[Exercise prompt] Go through the data below and copy each line that includes "phase".

- - -

DFT results

HSE06 hybrid DFT run on WZ indium arsenide finished: theoretical smallest direct gap = 0.189 eV; vs expt.: InAs (wurtzite, P63mc): band gap = 0.44 eV (nanostructure, 300 K, polarized photocurrent spectroscopy)
SevenNet-0+D3(BJ) (machine-learned potential) run on octalithium plumbate (R-3, No. 148), under uniaxial strain of +1.6% in the [0001] direction finished: cell volume per atom = 9.1 Å3/atom; vs expt.: unstrained Li8PbO6 (R-3): volume = 9.24 Å³/atom (diffraction)
CHGNet 0.3.0 (machine-learned potential) run on GaInBa₂O₄F₂ (I4/mmm, No. 139) finished: wavenumber of the lowest-lying optical phonon at the Brillouin zone centre (negative if imaginary) = -107.8 cm⁻¹
r2SCAN meta-GGA run on ZnGeCSe (I2₁2₁2₁, No. 24) finished: theoretical band gap = 0.31 eV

| Crystal | Symmetry | System | Functional | Remark | Result | measured |
|---|---|---|---|---|---|---|
| In4NPAs2 | P3m1 | - | DFT (r2SCAN) | - | formation energy per atom -0.14 eV per atom | - |
| FeCuN | P4/nmm | P = 4 GPa | TPSS | - | net magnetization 0.89 μB per atom | - |
| GaB2P2Sb | P3m1 | - | DFT (LDA) | - | theoretical minimum direct band gap 0.605 eV | - |
| Ga3AlPAs3 | P3m1 | - | PBE0 | - | theoretical bandgap energy 2.34 eV | - |
| Sr3Ag2Mg2P4 | P-3m1 | - | hybrid DFT (HSE06) | - | wavenumber of the lowest-lying optical phonon at the Brillouin zone centre (negative if imaginary) 56.39 cm-1 | - |
| CsIn4I5 | I4/m | - | DFT (r2SCAN) | - | volume per atom 45.9 Å³/atom | - |
| NbMoS4 | Pm | - | rMS-RPBEl | - | theoretical bandgap energy 0.00 eV | - |
| KSnH | P2_1/m | - | DFT-PBEsol | - | volume per atom 26.4 Å³/atom | - |
| ordered Mg0.75Zn0.25S0.25Te0.75 | R3m | - | DFT (r2SCAN) | - | formation energy per atom -1.03 eV per atom | - |
| Li6PO5Cl | F-43m | - | DFT-PBEsol | - | wavenumber of the lowest-lying optical phonon at the Brillouin zone centre (negative if imaginary) -101.3 cm-1 | - |
| MoAs | P6_3/mmc | - | DFT (r2SCAN) | - | DOS near EF (about ±0.2 eV) 0.458 states/eV per atom | - |
| Cu3N | Pm-3m | (001) biaxial strain, ε∥ = +2.25%, ε⊥ = 0 | PBEsol+U | without LO-TO splitting | ω_max(Γ) 684 cm-1 | Cu3N (cubic anti-ReO3, Pm-3m): highest zone-centre phonon 629.1 cm⁻¹ (film, FTIR reflectivity and transmissivity) |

rock-salt YS (Fm-3m) by PET-OMat-S (machine-learned potential) => bulk modulus B0 92 GPa; vs expt.: bulk modulus 96.95 GPa
CuTe (P63/mmc) by DFT-r2SCAN => D(E) averaged from about 0.4 eV below to about 0.4 eV above EF 0.325 states/eV per atom
CsCl-type ScRu, under biaxial strain of +1.5% in the (001) plane by DFT-PBE => volume 16.9 Å^3/atom; vs expt.: unstrained ScRu (Pm-3m): volume 16.43 Å³/atom (diffraction)
CuO2 (Fd-3m) by vdW-DF2 (remark: doubtful) => formation energy -0.20 eV per atom
Fe3AlH (Pm-3m), uniaxial [110] strain of -1.6% by DFT (LDA) => D(E) averaged from about 0.2 eV below to about 0.2 eV above EF 0.995 states/eV per atom, spin polarization near the Fermi level -55.63 %, maximum site-projected spin moment 1.970 μ_B
NbCrAlC (P-6m2), +0.8% biaxial strain in the (11-20) plane by MS2 => D(E) averaged from about 0.2 eV below to about 0.2 eV above EF 0.556 states/eV per atom
ordered Mo0.25W0.75S2 (Imm2), under biaxial strain of +0.8% in the (001) plane by PBE+D3(BJ) => volume 17.6 Å^3/atom
ordered Hg0.5Zn0.5S (P3m1), under biaxial strain of +0.5% in the (10-10) plane by DFT-PBEsol => volume 22.3 Å^3/atom
Ir4GeSi3 (Pmc21) by DFT-PBE (remark: doubtful) => D(E) averaged from about 0.4 eV below to about 0.4 eV above EF 0.399 states/eV per atom
NbZrO4 (P4/nbm) by DFT-PBE (remark: doubtful) => D(E) averaged from about 0.4 eV below to about 0.4 eV above EF 0.568 states/eV per atom
ordered Sn0.25Si0.75 (Fmm2), uniaxial [001] strain of +3% by GFN1-xTB (tight binding) => volume 25.7 Å^3/atom
AlBN2 (P3m1) by DFT-HSE06 => computed min. direct gap 6.311 eV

{"compound": "anatase TiO2", "space_group": "I41/amd", "system": "+0.8% biaxial strain in the (100) plane", "method": "DFT-r2SCAN", "lattice constant c [Å]": 9.667, "density [g/cm³]": 3.822, "mean distance to the nearest neighbour [Å]": 1.937, "shortest distance from O to its first shell of neighbours [Å]": 1.930, "longest distance from O to its first shell of neighbours [Å]": 2.011, "strain normal to the (100) plane [%]": -0.644, "measured": "unstrained TiO2 (anatase, I41/amd): a = 3.78, c = 9.52 Å, density 3.9 g/cm³ (theoretical density)"}
{"compound": "Al1 As1 B1 N1", "space_group": "P6̄m2", "method": "PBE+D3(BJ)", "lowest optical phonon at the zone centre (negative if imaginary) [cm⁻¹]": -59.04}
Calculated properties

tetragonal PbH2GeO4 [I-42d] by DFT (r2SCAN) => electron effective mass 1.98 m₀
rhombohedral ordered Ge0.2Si0.8 [R3m], +1.5% isotropic strain within the (0001) plane by DFT (PBE) => electron effective mass 0.27 m₀
cubic ordered Sr0.5Ca0.5Hf0.5Zr0.5O3 [F-43m] by revTPSS => electron effective mass 0.49 m₀
trigonal Mo2WS4Se2 [P3m1], +1.5% axial strain in the [1-100] direction by rev-vdW-DF2 => electron effective mass 0.64 m₀
MoSSe, 2D sheet, in-plane uniaxial ε = +0.8%, ⊥ shortest lattice translation by GFN1-xTB (tight binding) => electron effective mass 0.56 m₀
rhombohedral ordered AlAs0.2Sb0.8 [R3m] by DFT (PBEsol) => electron effective mass 0.11 m₀
cubic AgRb2SbCl6 by DFT (r2SCAN) => electron effective mass 0.36 m₀
21R-SiC [R3m], +0.75% uniaxial strain along [0001] by DFT (PBEsol) => electron effective mass 0.51 m₀; vs measured: unstrained SiC (phase not stated): electron mass = 0.6 m_e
First-principles data

Crystal; Symmetry; Theory; Remark; Highest zone-center phonon frequency with LO-TO splitting [cm^-1]
WOCl4; I4; GGA-PBE; -; 890
2H-WSe2; #194; BLYP; it relaxed far from the starting structure; 281
Ti3GeC2 MAX phase; -; PBE0; the same as without the splitting, since it is a metal in PBE0; 706
bismuthinite (Bi2S3); Pnma; PBE+D3; -; 291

- - -

[Response to this exercise]
21R-SiC [R3m], +0.75% uniaxial strain along [0001] by DFT (PBEsol) => electron effective mass 0.51 m₀; vs measured: unstrained SiC (phase not stated): electron mass = 0.6 m_e
Ti3GeC2 MAX phase; -; PBE0; the same as without the splitting, since it is a metal in PBE0; 706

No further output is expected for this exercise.